Under the terms of WSIB policy on chronic mental stress a finding of whether harassment, or other inappropriate employer activities took place may be relevant to a determination of whether a worker has entitlement for a chronic mental stress injury. However, a successful claim may still exist under the WSIB's chronic mental stress policy in the absence of harassment.
The Panel accepted the finding of the arbitrator that no harassment, discrimination, or similar activities (as considered by the arbitrator) were participated in by the employer or its staff. Those findings were essential to the determination of the worker's grievances. The Panel found that the extent to which similar determinations needed to be made in the worker's present appeal at the Appeals Tribunal, in order to deal with the worker's chronic mental stress appeal, issue estoppel applied and the Panel and the parties were bound by those findings.

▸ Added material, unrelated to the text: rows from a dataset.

Simulation summary

Task: estimate the r2SCAN+D3(BJ) result for an isolated sheet of W4SnS10 (Cm) (N = 2 layers).
Answer: average nearest-neighbor distance ⟨d_NN⟩ 2.416 Å, thickness excluding van der Waals radii 9.294 Å and mean interlayer distance 6.142 Å

Q: What does DFT (PBEsol) give for an InBi(010) slab (Pmmn) (film thickness 11.3 Å)?
A: The average nearest-neighbor distance ⟨d_NN⟩ is 3.147 Å, the distance between the top and bottom atomic planes of the slab is 8.843 Å and the shortest interatomic distance is 3.144 Å.

Task: estimate the DFT (r2SCAN) result for a SnSi6C(010) slab (Cm) (film thickness 3.6 Å).
Answer: average nearest-neighbor distance ⟨d_NN⟩ 2.070 Å, distance between the top and bottom atomic planes of the slab 3.877 Å and shortest interatomic distance 1.789 Å

Q: What does DFT (r2SCAN) give for the (110) surface of Ti2WRu (P4/mmm) (4.3 Å film)?
A: The average nearest-neighbor distance ⟨d_NN⟩ is 2.547 Å, the distance between the top and bottom atomic planes of the slab is 2.381 Å and the shortest interatomic distance is 2.537 Å.

Task: estimate the DFT (r2SCAN) result for an ordered Hg0.4Zn0.6Se0.8Te0.2(010) slab (Imm2) (film thickness 8.4 Å).
Answer: average nearest-neighbor distance ⟨d_NN⟩ 2.492 Å, distance between the top and bottom atomic planes of the slab 7.428 Å and shortest interatomic distance 2.399 Å

Task: estimate the DFT (r2SCAN) result for the (001) surface of Sc5Sb4Te (I4/m) (11.6 Å film).
Answer: average nearest-neighbor distance ⟨d_NN⟩ 2.880 Å, distance between the top and bottom atomic planes of the slab 9.150 Å and shortest interatomic distance 2.825 Å

Task: estimate the DFT (r2SCAN) result for a Zr6CO2(10-10) slab (P-31m) (film thickness 14.6 Å).
Answer: average nearest-neighbor distance ⟨d_NN⟩ 2.245 Å, distance between the top and bottom atomic planes of the slab 12.87 Å and shortest interatomic distance 2.138 Å

Q: What does DFT (PBEsol) give for a (010)-oriented film of CaO3 (t ≈ 9 Å, outermost O atoms replaced with S)?
A: The average nearest-neighbor distance ⟨d_NN⟩ is 1.727 Å, the thickness excluding van der Waals radii is 8.897 Å and the distance from a substituted site to the nearest host atom in the film is 1.738 Å.

Task: estimate the DFT (PBEsol) result for a (010)-oriented film of Sc2NiAs (thickness ≈ 9 Å, indices referred to the ordered cell, Pt substituted for the outermost Ni).
Answer: average nearest-neighbor distance ⟨d_NN⟩ 2.589 Å, thickness excluding van der Waals radii 7.753 Å and distance from a substituted site to the nearest host atom in the film 2.606 Å

Task: estimate the DFT (r2SCAN) result for an ordered Ta2Ge0.5Si0.5(101) slab (P4/mcc) (film thickness 3.9 Å).
Answer: average nearest-neighbor distance ⟨d_NN⟩ 2.587 Å, distance between the top and bottom atomic planes of the slab 2.764 Å and shortest interatomic distance 2.504 Å

Q: What does DFT (r2SCAN) give for a Sr2Sb2Te(101) slab (I4/mmm) (film thickness 12.5 Å)?
A: The average nearest-neighbor distance ⟨d_NN⟩ is 3.157 Å, the distance between the top and bottom atomic planes of the slab is 11.07 Å and the shortest interatomic distance is 2.918 Å.

Q: What does DFT (PBEsol) give for a (001)-oriented film of VCuAl (t ≈ 8 Å, outermost Cu atoms replaced with Au)?
A: The average nearest-neighbor distance ⟨d_NN⟩ is 2.537 Å, the thickness excluding van der Waals radii is 7.222 Å and the distance from a substituted site to the nearest host atom in the film is 2.595 Å.

Q: What does DFT (r2SCAN) give for an Ag5Al3(100) slab (C2/m) (film thickness 13.9 Å)?
A: The average nearest-neighbor distance ⟨d_NN⟩ is 2.715 Å, the distance between the top and bottom atomic planes of the slab is 13.60 Å and the shortest interatomic distance is 2.657 Å.

Task: estimate the DFT (r2SCAN) result for a ScO(11-20) slab (R-3m) (film thickness 4.9 Å).
Answer: average nearest-neighbor distance ⟨d_NN⟩ 2.023 Å, distance between the top and bottom atomic planes of the slab 3.320 Å and shortest interatomic distance 1.998 Å

Q: What does DFT (r2SCAN) give for a Hf2S(11-20) slab (P6_3/mmc) (film thickness 5.0 Å)?
A: The average nearest-neighbor distance ⟨d_NN⟩ is 2.591 Å, the distance between the top and bottom atomic planes of the slab is 3.781 Å and the shortest interatomic distance is 2.574 Å.

Task: estimate the DFT (r2SCAN) result for a CsTl4I5(010) slab (Immm) (film thickness 10.6 Å).
Answer: average nearest-neighbor distance ⟨d_NN⟩ 3.511 Å, distance between the top and bottom atomic planes of the slab 7.570 Å and shortest interatomic distance 3.408 Å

The Panel therefore ruled that it would not receive evidence and argument not already in the case record intended to challenge the findings of the arbitration decision that the employer did not engage in harassing, or discriminatory, etc. conduct against the worker as described within the arbitrator's decision. The Panel ruled further that if the worker wished to continue the pursuit of his claim for chronic mental stress despite the restrictions described above, the worker would have 8 weeks from the date of this decision to identify the types of workplace stressors the worker was exposed to that were excessive in intensity and/or duration in comparison to the normal pressures and tensions experienced by workers in similar circumstances and that caused him to experience a psychological condition.
With respect to the employer's filing of the COA, The Panel noted that Practice Direction Confirmation of Appeal and Hearing Ready Letter provided that a respondent must complete and file a COA form within two weeks after it receives the appellant's completed COA form.
The employer submitted that in the past it had filed COA forms three weeks before the hearing date within compliance of the three week rule.
The Panel accepted that the Tribunal's Practice Direction titled Disclosure of Witnesses and the Three Week Rule contemplates the disclosure of evidence and witness information up to three weeks prior to the date of hearing. However, it does so only with the expectation that the parties have already fulfilled their disclosure obligations to the extent that they could with the earlier filing of Confirmation of Appeal forms. The Panel noted that both the Practice Direction respecting the COA form and the COA form itself make clear that the requirement to submit the COA along with supporting evidence within two weeks after receipt of the appellant's COA form replaced the Tribunal's former requirement for parties to submit evidence at least three weeks before the hearing. Parties would only submit evidence at the three-week date if it was not reasonably available or obtainable earlier. New evidence submitted after the three-week deadline would not be placed before the Vice-Chair or Panel.
Despite raising these concerns the Panel accepted into evidence the documents submitted by the employer along with its Confirmation of Appeal form which was filed late according to the COA Practice Direction.